In SQL For Smarties, Joe Celko provides an ANSI SQL definition of a Series table (elsewhere called Tally or Numbers). His definition ensures the values in the column are unique, positive and contiguous from 1 up to the maximum value:
CREATE TABLE Series (
seq INTEGER NOT NULL PRIMARY KEY,
CONSTRAINT non_negative_nbr CHECK (seq > 0),
CONSTRAINT numbers_are_complete CHECK ((SELECT COUNT(*) FROM Series) = (SELECT MAX(seq) FROM Series))
);
Uniqueness is ensured by the PRIMARY KEY declaration. Positivity is ensured by the constraint non_negative_nbr
. With these two constraints in place, contiguity is ensured by the constraint numbers_are_complete
.
SQL Server does not support subqueries in check constraints.

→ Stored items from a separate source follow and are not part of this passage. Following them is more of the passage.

Calculated properties

| Crystal | Symmetry | System | Method | Result |
|---|---|---|---|---|
| h-BN | P6₃/mmc, #194 | +2% biaxial strain parallel to (0001), zero out-of-plane strain | rev-vdW-DF2 | frequency of the lowest Γ-point optical mode (negative values denote imaginary frequencies) 41.82 cm^-1 |
| NaNbS₃ | R3c, #161 | - | PBE | frequency of the lowest Γ-point optical mode (negative values denote imaginary frequencies) 49.18 cm^-1 |
| In2AlAs3 | Imm2 | - | PET-OMat-S (machine-learned potential) | frequency of the lowest Γ-point optical mode (negative values denote imaginary frequencies) 54.57 cm^-1 |
| MgCd₂S₃ | Cmc2₁, #36 | - | PBEsol | frequency of the lowest Γ-point optical mode (negative values denote imaginary frequencies) 39.61 cm^-1; average electronic part of the relative permittivity 5.362; directionally averaged long-wavelength refractive index 2.316 |
| Co2PF | R-3m | - | PET-OMAD-S (machine-learned potential) | frequency of the lowest Γ-point optical mode (negative values denote imaginary frequencies) -59.09 cm^-1 |
| β-Lu₂Si₂O₇ | - | - | PBE | frequency of the lowest Γ-point optical mode (negative values denote imaginary frequencies) 87.69 cm^-1 |
| AgBP2S6 | - | sheet | PBE | frequency of the lowest Γ-point optical mode (negative values denote imaginary frequencies) 39.21 cm^-1 |
| Al₂AsSb | P3m1, #156 | - | PET-OMAD-S+D3(BJ) (machine-learned potential) | frequency of the lowest Γ-point optical mode (negative values denote imaginary frequencies) 38.04 cm^-1 |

When I try to create the Series table, I receive an error like this:
Msg 1046, Level 15, State 1, Line 4
Subqueries are not allowed in this context. Only scalar expressions are allowed.
Msg 102, Level 15, State 1, Line 4
Incorrect syntax near ')'.
If I remove the unsupported constraint numbers_are_complete
, I'm left with this definition:
CREATE TABLE Series (
seq INTEGER NOT NULL PRIMARY KEY,
CONSTRAINT non_negative_nbr CHECK (seq > 0)
);
When I try to create this version of Series, it succeeds:
Command(s) completed successfully.
This version of Series is weaker because it doesn't enforce contiguity of the numbers in the table.
To demonstrate this, first I have to populate the table. I have adapted a technique described by Itzik Ben-Gan in his article 'Virtual Auxiliary Table of Numbers' to do this efficiently for 65,536 rows:
WITH
N0(_) AS (SELECT NULL UNION ALL SELECT NULL),
N1(_) AS (SELECT NULL FROM N0 AS L CROSS JOIN N0 AS R),
N2(_) AS (SELECT NULL FROM N1 AS L CROSS JOIN N1 AS R),
N3(_) AS (SELECT NULL FROM N2 AS L CROSS JOIN N2 AS R),
N4(_) AS (SELECT NULL FROM N3 AS L CROSS JOIN N3 AS R)
INSERT INTO Series (
seq
)
SELECT
ROW_NUMBER() OVER (ORDER BY (SELECT NULL)) AS n
FROM N4;
The query produces output like this:
(65536 row(s) affected)
Now I can select from the table like this to produce 65,536 rows:
SELECT seq
FROM Series;
I've truncated the result set, but it looks like this:
seq
1
2
...
65535
65536
Check it for yourself, and you'll see that every number in the interval [1, 65536] is in the result set. The series is contiguous.
But I can break contiguity by deleting any row that is not an endpoint of the range:
DELETE FROM Series
WHERE seq = 25788;
If contiguity were enforced, this statement would raise an error, but instead it succeeds:
(1 row(s) affected)
It would be difficult for a human to find the missing value by visual inspection. They would have to suspect that a value were missing in the first place before going to the trouble. For these reasons, tampering with the Series data is an easy way to introduce subtle bugs into an SQL Server application that relies on the Series table being contiguous.
Assume a user has written a query that reads from Sequence to enumerate rows from another source. After my tampering, that query would now produce incorrect results around a certain value - by the 25,788th row, everything is off by one.
It is possible to write a query to detect missing values in the Series table, but how do I constrain the table so that missing values are impossble?